Ella Dial, a mental incompetent, died intestate in January 1940, leaving as her heir at law and next of kin her daughter, Nezzie Hammond Ellisor.

This whole controversy depends upon the construction of the deed from H. H. Dial to H. T. Dial and Ella Dial, above referred to. The relevant portions thereof read as follows:

“Know All Men by These Presents, that I H. H. Dial in the State aforesaid, for and in consideration of the sum of Five Dollars to me paid * * * have granted, bargained, sold and "released, and by these presents do grant, bargain, sell and release unto the said H. T. Dial and Ella Dial there heirs and assigns all that Peice Par-cell and Tract of land Situate Lying and being in County and State aforesaid Lying and being on the North Side of Camden Wire Road Nine miles from the City of Columbia S C and Containing Seventy Seven acres of land where I now live Known as my home Tract of land with all im Provements thereon. To H. T. Dial his heirs and assings for Ever and to Ella Dial her life Time only and at Ella Dial death the Same or her one half interest to go to H. T. Dial his heirs and assings for Ever and is bounded as follows to wit on the North waters of Gill Creek and East Alleanon Dial Land and South Camden Wire Road & George Dial Land and on the West Lee Lorick land it is agreed by all Partis interest in the above said Deed that said Deed shall not be in force untill my Death and the same shall be under my controll till then and then to be as above stated
“To have and to hold all and singular the premises before mentioned unto the said H. T. Dial his and Ella Dial her life time only Heirs and Assigns forever.
“And I do hereby bind myself and my Heirs, Executors and Administrators to warrant and forever defend all and singular the said premises unto the said H. T. Dial and Ella Dial her life Interest Heirs and Assigns, against * * *.”

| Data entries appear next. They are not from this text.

DFT results

| formula | space group | theory | calculated Eg [eV] |
|---|---|---|---|
| tetragonal HfPtPdCu intermetallic | I-4m2, #119 | DFT-HSE06 | 0.00 |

First-principles data

Within GFN1-xTB (tight binding), the tungsten molybdenum sulfide WMoS4 (No. 187) (P-6m2 site ordering, fraction of unlike pairs = 0%) (remark: doubtful: it relaxed to a cell whose proportions differ from the given one's by over 8%) is found to have a volume of 17 Å³ per atom.
Rb2Au2SeS5 (No. 5) was studied in OFR2, where its theoretical smallest direct gap equals 1.895 eV.
Within r2SCAN meta-GGA, Zr5Pt4Au (P4/mmm) is found to have a density of 13.01 g/cm³, a mean distance to the nearest neighbour of 2.922 Å, a lattice constant a of 3.009 Å, a lattice constant c of 20.21 Å and a mean distance from the Zr site to its 12 nearest neighbours of 2.960 Å.
the rubidium yttrium indium chloride RbYIn2Cl6 (No. 146) was studied in GW (G0W0@r2SCAN), where its theoretical band gap equals 6.0 eV.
First-principles data

non-crystalline InGaZnO4, O atom (bonded to 1 In, 1 Ga and 1 Zn; 2.84 Å from the defect) at an O vacancy (charge 0; the missing O was bonded to 1 In, 2 Ga and 1 Zn; nearest metals Ga at 1.5 Å, Ga at 1.7 Å, Zn at 2.2 Å, In at 2.4 Å and Ga at 3.5 Å) / HSE06 on r2SCAN geometries (remark: such values missed their lab check; a learned potential made the glass) / ¹⁷O C_Q: 5.63 MHz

LDA gives a neutral Lu vacancy in B2 LuMg (32-atom cell) a DOS within ~0.4 eV of E$_{F}$ of 0.963 states/eV per atom.
LDA predicts that Si$_{2}$CGe (space group R3m, no. 160) has a DOS within ~0.4 eV of E$_{F}$ of 0.183 states/eV per atom.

This deed was duly witnessed and probated on the 3rd day of November, 1933, and on April 24, 1934, it was recorded in the office of the Clerk of Court for Rich-land County, South Carolina, in Book “DW” of Deeds, at page 147.

Summarized, the contentions of the heirs at’ law of H. T. Dial are that their intestate took a fee simple title to said premises, subject only to a life estate in Ella Dial. That upon the death of Ella Dial (their intestate having predeceased her), the title to said tract of land vested in them in fee simple absolute, and that they are now entitled to the full compensation therefor.

The contentions of Nezzie Hammond Ellisor are that her intestate took an undivided one-half interest in fee in said premises under the deed of H. H. Dial, and that she is now entitled to one-half of the compensation therefor. This contestant concedes that H. T. Dial was a tenant in common with her intestate, each owning an undivided one-half interest in fee in said premises.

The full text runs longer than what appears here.